A crowded field for municipal races
If you think there are a lot of politicians on the make in Springfield, you’d be right.
Thirty-two candidates are vying for 13 municipal offices in the upcoming April 2 municipal election. Three citywide races – for mayor, city clerk and treasurer – each have two candidates apiece. Twenty-six candidates, the most in at least two decades, are running for city council, where just two of 10 races are uncontested.
“It’s a weird time – it really is,” says Brad Schaive, Laborers Local 477 business manager.
Ward 4 Ald. John Fulgenzi, who is facing three opponents, says he’s baffled by so many candidates. “I didn’t think I was doing that bad a job,” Fulgenzi says.
Despite the number of candidates, there will be no primary election, which is triggered when five candidates seek the same seat. The city clerk and the treasurer’s offices are essentially administrative posts, with the clerk keeping track of records and the treasurer keeping track of money. And so the mayor’s office and the city council is where the power lies and where just-plain-voters, as opposed to insiders, likely will be focusing attention.

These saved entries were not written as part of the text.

First-principles data

When orthorhombic gadolinium gallium oxide Gd₃GaO₆ (Cmc2₁) is calculated with r2SCAN meta-GGA, the rigidity modulus is 62 GPa and the modulus of elasticity in tension is 163 GPa. We ran r2SCAN meta-GGA on tetragonal silver gallium tin phosphide AgGaSn₂P₄ (I4̄) and found that its magnetization M is 0.00 Bohr magnetons per atom. When tetragonal tantalum boride Ta₂B (I4/m) (spin-orbit: if heavy) is calculated with Ziman's formula (on r2SCAN's electron-phonon coupling, with PBEsol's spin-orbit correction), the r2SCAN phonon-limited temperature coefficient of resistivity α at 300 K with any correction for spin-orbit coupling is 0.384 % per K. We ran r2SCAN meta-GGA on tetragonal barium strontium bismuth fluoride BaSr₂BiF₄ (P4mm) and found that its magnetization M is 0.00 Bohr magnetons per atom. When the (111) surface of CuAg2Ge2Si3P6 (I-42m) is calculated with r2SCAN meta-GGA (remark: may be polar), the surface formation energy is 1.06 J/m^2. We ran r2SCAN meta-GGA on tetragonal AgGaSi₂P₄ (I4̄) and found that its magnetization M is 0.00 Bohr magnetons per atom. When NbVO5 (C2) is calculated with r2SCAN+U, the density is 4.74 g cm⁻³ and the signed distance to the hull of all other phases (positive above) is 79 meV/atom. When monoclinic Rb₂NaSbSeS₃ (Cm) is calculated with r2SCAN+rVV10, the max. k_t² is 14.9 %, the maximum longitudinal piezoelectric coefficient d33 is 46.4 pC/N, the largest e33 over all crystal orientations is 0.53 C/m², the highest e31,f of a substrate-clamped film is 0.65 C/m², the piezoelectric voltage coefficient g33 along the direction of its maximum is 491.4 mV m/N and the (e31,f²/ε)_max is 5.7 GPa. In the lab, LiH (Fm-3m) shows a refractive index of 1.9847 (at 589.2 nm, 298 K, prism refraction). When hexagonal lithium hydride LiH (P6₃/mmc) is calculated with r2SCAN, of the electrons alone, at long wavelengths, the optical birefringence is 0.131 and the refractive index is 1.804. When orthorhombic lanthanum rhodium oxide LaRh₃O₆ (Cmmm) is calculated with r2SCAN meta-GGA, the cutoff MFP giving half of the total lattice thermal conductivity at 300 K by the BTE with the r2SCAN meta-GGA is 119.9 nm and the Γ_4ph/Γ_total of heat-carrying phonons at 300 K (r2SCAN, BTE) is 12.0 %. When MoBS3 (P-3m1) is calculated with r2SCAN+rVV10, the incompressibility is 58 GPa. When La3Al12Sb14 (P-3m1) (no spin) is calculated with r2SCAN meta-GGA, the V/N is 30.2 Å³ per atom. When monoclinic LiAl₄O₅(OH)₃ (P2₁/m) is calculated with r2SCAN meta-GGA, the E_form is -2.59 eV/atom. When rhombohedral magnesium hafnium nitride Mg₃Hf₅N₈ (R3̄m) is calculated with r2SCAN meta-GGA, the smallest eigenvalue of the plasma frequency tensor is 4.71 eV, the second-largest principal plasma energy ħω_p as a fraction of the largest is 1, the total solar absorptance of a smooth, flat surface is 52 %, the visible light transmittance of a film 10 nm thick is 93 %, the plasmonic quality factor −ε1/ε2 at 633 nm is 0.00 and the R(633 nm) is 13 %. We ran r2SCAN+rVV10 on triclinic Na₂B₁₄P₂O₅N₁₄H₂ (P1̄) and found that its V/N is 10.4 Å³ per atom. We ran r2SCAN with the gap of HSE06, with independent particles on monoclinic Ba₂SrCa₂Ge₂N₆ (C2/c) (gap: HSE06, wavelength: 193, period: 100, width: 30, height: 150) and found that its index of refraction of the film at 193 nm is 2.31 and its k (film, λ = 193 nm) is 1.19. Measurements on V2O5 (Pmmn) find a volume of 12.80 Å³/atom (292 K, diffraction). When tetragonal vanadium oxide V₂O₅ (P4/n) is calculated with r2SCAN meta-GGA, the V/N is 12.6 Å³ per atom. When TlSnF6 (R-3) is calculated with r2SCAN meta-GGA, the root mean square Fermi velocity is 1.19 10⁵ m/s, the Drude plasma frequency for E ∥ a is 0.31 eV, the ωp,b is 0.31 eV and the c-axis plasma frequency is 0.37 eV. When tetragonal Ge₄SiO₄Se₆ (I4̄) is calculated with Meep, on r2SCAN with the gap of HSE06, the WGP extinction ratio at 193 nm is 33.1 dB and the wire-grid polarizer transmittance at 193 nm is 29 %. When trigonal gallium hafnium nitride GaHfN₂ (P3m1) is calculated with r2SCAN+rVV10, the rigidity modulus is 68 GPa and the modulus of elasticity in tension is 183 GPa. We ran r2SCAN meta-GGA on orthorhombic hafnium rhenium boride HfReB₄ (Pbam) and found that its density is 11.78 g cm⁻³, its signed distance to the hull of all other phases (positive above) is 209 meV/atom, its crystal binding energy relative to isolated atoms is 6.97 eV/atom and its electronic DOS g(EF) is 0.14 per eV per atom. We ran r2SCAN+U on orthorhombic manganese platinum oxide Mn₂PtO₆ (Pnnm) and found that its incompressibility is 233 GPa. As measured, Bi2O3 (P-421c) has a volume of 16.91 Å³/atom (diffraction). We ran r2SCAN meta-GGA on cubic bismuth oxide Bi₂O₃ (Pa3̄) and found that its V/N is 18.2 Å³ per atom. When ScSe2 (C2/m) is calculated with r2SCAN meta-GGA, the V/N is 24.4 Å³ per atom. Experimentally, ZnO (phase not stated) has a band gap of 3.44 eV (1.6 K). When hexagonal zinc oxide ZnO (P6₃mc) is calculated with DD-RSH-CAM with spin-orbit coupling, the calculated VBM–CBM gap is 3.81 eV. We ran r2SCAN meta-GGA on monoclinic YScO₂(O₂) (Cm) and found that its density is 4.67 g cm⁻³, its signed distance to the hull of all other phases (positive above) is 77 meV/atom and its crystal binding energy relative to isolated atoms is 6.39 eV/atom. When Zn2Sc2O5 (R3m) is calculated with DD-r2SCANH with spin-orbit coupling, the Eg^dir − Eg (DD-r2SCANH) is 0.00 eV. We ran r2SCAN+rVV10 on tetragonal rubidium indium telluride RbInTe₂ (I4/mcm) and found that its V/N is 35.9 Å³ per atom. We ran r2SCAN+rVV10 on orthorhombic BaCdSiS₄ (Ama2) and found that its density is 3.74 g cm⁻³, its signed distance to the hull of all other phases (positive above) is 6 meV/atom and its crystal binding energy relative to isolated atoms is 4.32 eV/atom. When tetragonal tantalum ruthenium copper germanide Ta₂Ru₄CuGe (P4/mmm) is calculated with r2SCAN meta-GGA, the density is 13.05 g cm⁻³, the signed distance to the hull of all other phases (positive above) is -12 meV/atom, the crystal binding energy relative to isolated atoms is 6.49 eV/atom and the electronic DOS g(EF) is 0.53 per eV per atom. We ran r2SCAN+rVV10 on orthorhombic terbium hafnium sulfide Tb₃HfS₆ (Pnnm) and found that its incompressibility is 94 GPa. We ran r2SCAN with the coupling to phonons on orthorhombic Nb₂BC (Cmcm) (spin-orbit: if heavy) and found that its Sommerfeld constant from r2SCAN with any spin-orbit coupling correction included is 4.89 mJ/(mol K²).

With PET-OMat-S (machine-learned potential), we obtain for TaMoAu (space group No. 65) a formation energy per atom of -0.04 eV/atom.
With HSE06, we obtain for ordered Mg0.25Cd0.75S (space group No. 156) a volume of 24.8 A^3/atom.
With LDA (VWN), we obtain for anti-NiAs-type NbN (-0.8% uniaxial deformation along [0001]) a calculated energy band gap of 0.00 eV. Experimentally, unstrained NbN (Fm-3m) has a band gap of 0 eV (a metal, no gap).
With PET-OMAD-S (machine-learned potential), we obtain for MoPbO4 (space group No. 198) a volume of 16.5 A^3/atom. When MoPbO4 (I41/a) is measured, the volume is 14.88 Å³/atom (diffraction).
Calculations on Pt5Ge (space group No. 12) with MACE-MPA-0 (machine-learned potential) yield a frequency of the lowest Γ-point optical mode (negative values denote imaginary frequencies) of 55.57 cm-1.
With PBEsol, we obtain for SrGaB2S2O4 (space group P-1) (remark: doubtful: the cell and its end members may not have kept one structure) a ΔH_mix relative to SrGaB2O6 (R-3) and SrGaB2S6 (R-3) of -83.09 meV atom⁻¹.
Calculations on ordered In0.5Al0.5P (space group No. 122) ((001) biaxial strain, ε = -1.5%) with GFN1-xTB (tight binding) yield an E_strained − E_unstrained of 3.194 meV atom⁻¹ and a half-trace of the in-plane stress tensor (compression negative) of -1.461 GPa.
With PET-OMat-S (machine-learned potential), we obtain for BaMg2O3 (space group No. 71) ((100) biaxial strain, ε = +0.8%) a lattice thermal conductivity at room temperature, averaged over x, y and z of 7.278 W/m-K and an average κ_L at room temperature (isotopically pure) of 7.388 W/m-K.
With r2SCAN, we obtain for SrCO3 (space group No. 160) (-0.75% uniaxial deformation along [0001]) (remark: without LO-TO splitting) a highest-frequency Γ mode without LO–TO splitting of 1436 cm-1. As measured, unstrained SrCO3 (Pnma) has a highest zone-centre phonon of 1546 cm⁻¹ (298 K, Raman spectroscopy).
Calculations on HfZrSe2Te2 (space group P-3m1) (+1% biaxial strain in the (0001) plane) with r2SCAN+D3(BJ) (remark: without LO-TO splitting) yield a highest-frequency Γ mode without LO–TO splitting of 230 cm-1.
Calculations on ordered Ta0.5Nb0.5Mo (space group No. 123) with PBEsol yield a Debye temperature (elastic) of 360.2 K.
Calculations on KSrHgP (space group F-43m) with PET-MAD-S 1.6 (machine-learned potential) yield a compression modulus of 33 GPa.
Calculations on ordered In0.75Ga0.25As0.5P0.5 (space group No. 25) with PBEsol yield a volume of 25.3 A^3/atom.
With HISS, we obtain for VNi6Bi (space group No. 123) ((001) biaxial strain, ε = -3%) a calculated energy band gap of 0.00 eV.
Calculations on W2RuPt (space group No. 139) with SevenNet-l3i5 (machine-learned potential) yield a compression modulus of 305 GPa.
Calculations on Ti3W5 (space group No. 229) with PET-OMAD-S (machine-learned potential) yield a longitudinal wave speed c_L in a polycrystal of 4.370 km s⁻¹, an aggregate shear-wave velocity V_S of 1.815 km s⁻¹ and a Debye temperature (elastic) of 245.1 K.
With r2SCAN, we obtain for zinc-blende BP (space group F-43m) (-3% biaxial strain in the (110) plane, other dimensions held) an average nearest-neighbor distance of 1.911 Å, a min. P–1NN distance of 1.911 Å and a first-shell P bond distance (max.) of 1.935 Å.
With r2SCAN, we obtain for HfVF6 (space group No. 225) a frequency of the lowest Γ-point optical mode (negative values denote imaginary frequencies) of -32.65 cm-1.
Calculations on TiVN (space group No. 129) with HSE06 yield a N(E) within ~0.2 eV of E_F of 0.316 states/eV per atom, a Hill-averaged shear modulus G_H of 148.4 GPa, a modulus of elasticity (Hill average) of 373.0 GPa, a C11 of 428.1 GPa, a C12 of 170.2 GPa and a C13 of 154.7 GPa.
With HSE06, we obtain for rock salt GaN ((111) biaxial strain, ε = -2%) a calculated direct band gap of 4.563 eV, an E_strained − E_unstrained of 15.33 meV atom⁻¹ and a half-trace of the in-plane stress tensor (compression negative) of -13.67 GPa. In the lab, unstrained GaN (P63mc) shows a band gap of 3.39 eV (300 K).
With HSE06, we obtain for MnTe2 (space group No. 164) (remark: doubtful: it includes the strain energy of another functional's geometry) a formation energy per atom of -0.34 eV/atom. Experimentally, MnTe2 (Pa-3) has a formation enthalpy of -125.6 kJ/mol.
With SCAN+rVV10, we obtain for SnGeO4 (space group I-4m2) (+2% biaxial strain in the (001) plane, other dimensions held) an E_strained − E_unstrained of 9.808 meV atom⁻¹ and a half-trace of the in-plane stress tensor (compression negative) of 7.414 GPa.
With HSE06+D3(BJ), we obtain for 1T-TiS2 (space group P-3m1) (-1% uniaxial strain along [11-20]) (remark: doubtful) a calculated direct band gap of 0.966 eV.
Calculations on orthorhombic-II ZrO2 with HSE06+BSE yield a 589 nm refractive index with excitonic contributions included of 2.474. When ZrO2 (phase not stated) is measured, the refractive index is 2.2 (mean index).
With HSE06, we obtain for AgGaSe2 (space group R-3m) a formation energy per atom of -0.37 eV/atom. Experiment gives AgGaSe2 (I-42d) a formation enthalpy of -239.4 kJ/mol (298 K, EMF).
With r2SCAN+rVV10, we obtain for InBr2Cl (space group No. 1) an a-axis length of 6.572 Å, a unit cell dimension b of 6.634 Å, a c-axis length of 7.295 Å, a theoretical density of 4.371 g/cm³ and an average nearest-neighbor distance of 2.612 Å.
Calculations on Hf2PdIn (space group No. 123) with HISS yield a volume of 19.7 A^3/atom.
With PET-OMat-S (machine-learned potential), we obtain for Na2MnSnS4 (space group I-4) (+2% biaxial strain in the (001) plane) a highest phonon frequency at q = 0 for the cell used in the calculation of 343.2 cm-1, an E_strained − E_unstrained of 1.498 meV atom⁻¹ and a half-trace of the in-plane stress tensor (compression negative) of 0.462 GPa.
With LDA, we obtain for Ni2Ga2Sn (space group No. 164) ((0001) biaxial strain, ε = -3%) a calculated energy band gap of 0.00 eV.
With MACE-MPA-0 (machine-learned potential), we obtain for Cs2AuAs (space group No. 63) (remark: doubtful: it relaxed to a cell whose proportions differ from the given one's by over 8%; without LO-TO splitting) a highest-frequency Γ mode without LO–TO splitting of 194 cm-1.
Calculations on Li2AlRhO4 (space group P2/m) with PBEsol (remark: doubtful) yield a harmonic average of the effective mass of holes over crystal directions of 2.139 mₑ.
With r2SCAN+D3(BJ), we obtain for WMo2S4Te2 (space group No. 8) (+1% uniaxial deformation along [010]) an E_strained − E_unstrained of 1.122 meV atom⁻¹ and a stress along the uniaxial loading direction (positive for tension) of 1.732 GPa.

“I don’t think he can win”
Mayor Jim Langfelder, the wise guys say, is a prohibitive favorite.
He’s affable, quick to smile and son of the late Ossie Langfelder, who served two terms as mayor before losing the 1995 mayoral primary. The mayor says and does seemingly unpopular things – his push for tax increases is a case in point – that haven’t seemed to dent his popularity. In 2015, he won his first mayoral term easily. Before that, he ran unopposed in two of his three campaigns for treasurer after winning his first term as treasurer by a wide margin.
During his first term as mayor, Langfelder has sometimes governed as if there were no consequences, angering organized labor, for example, after unions helped put him in office four years ago. He didn’t blink when police officers in 2017 declared that they had no confidence in police chief Kenny Winslow. Nearly 90 percent of officers who cast ballots said they had no confidence in the chief, but Langfelder’s support for Winslow hasn’t wavered.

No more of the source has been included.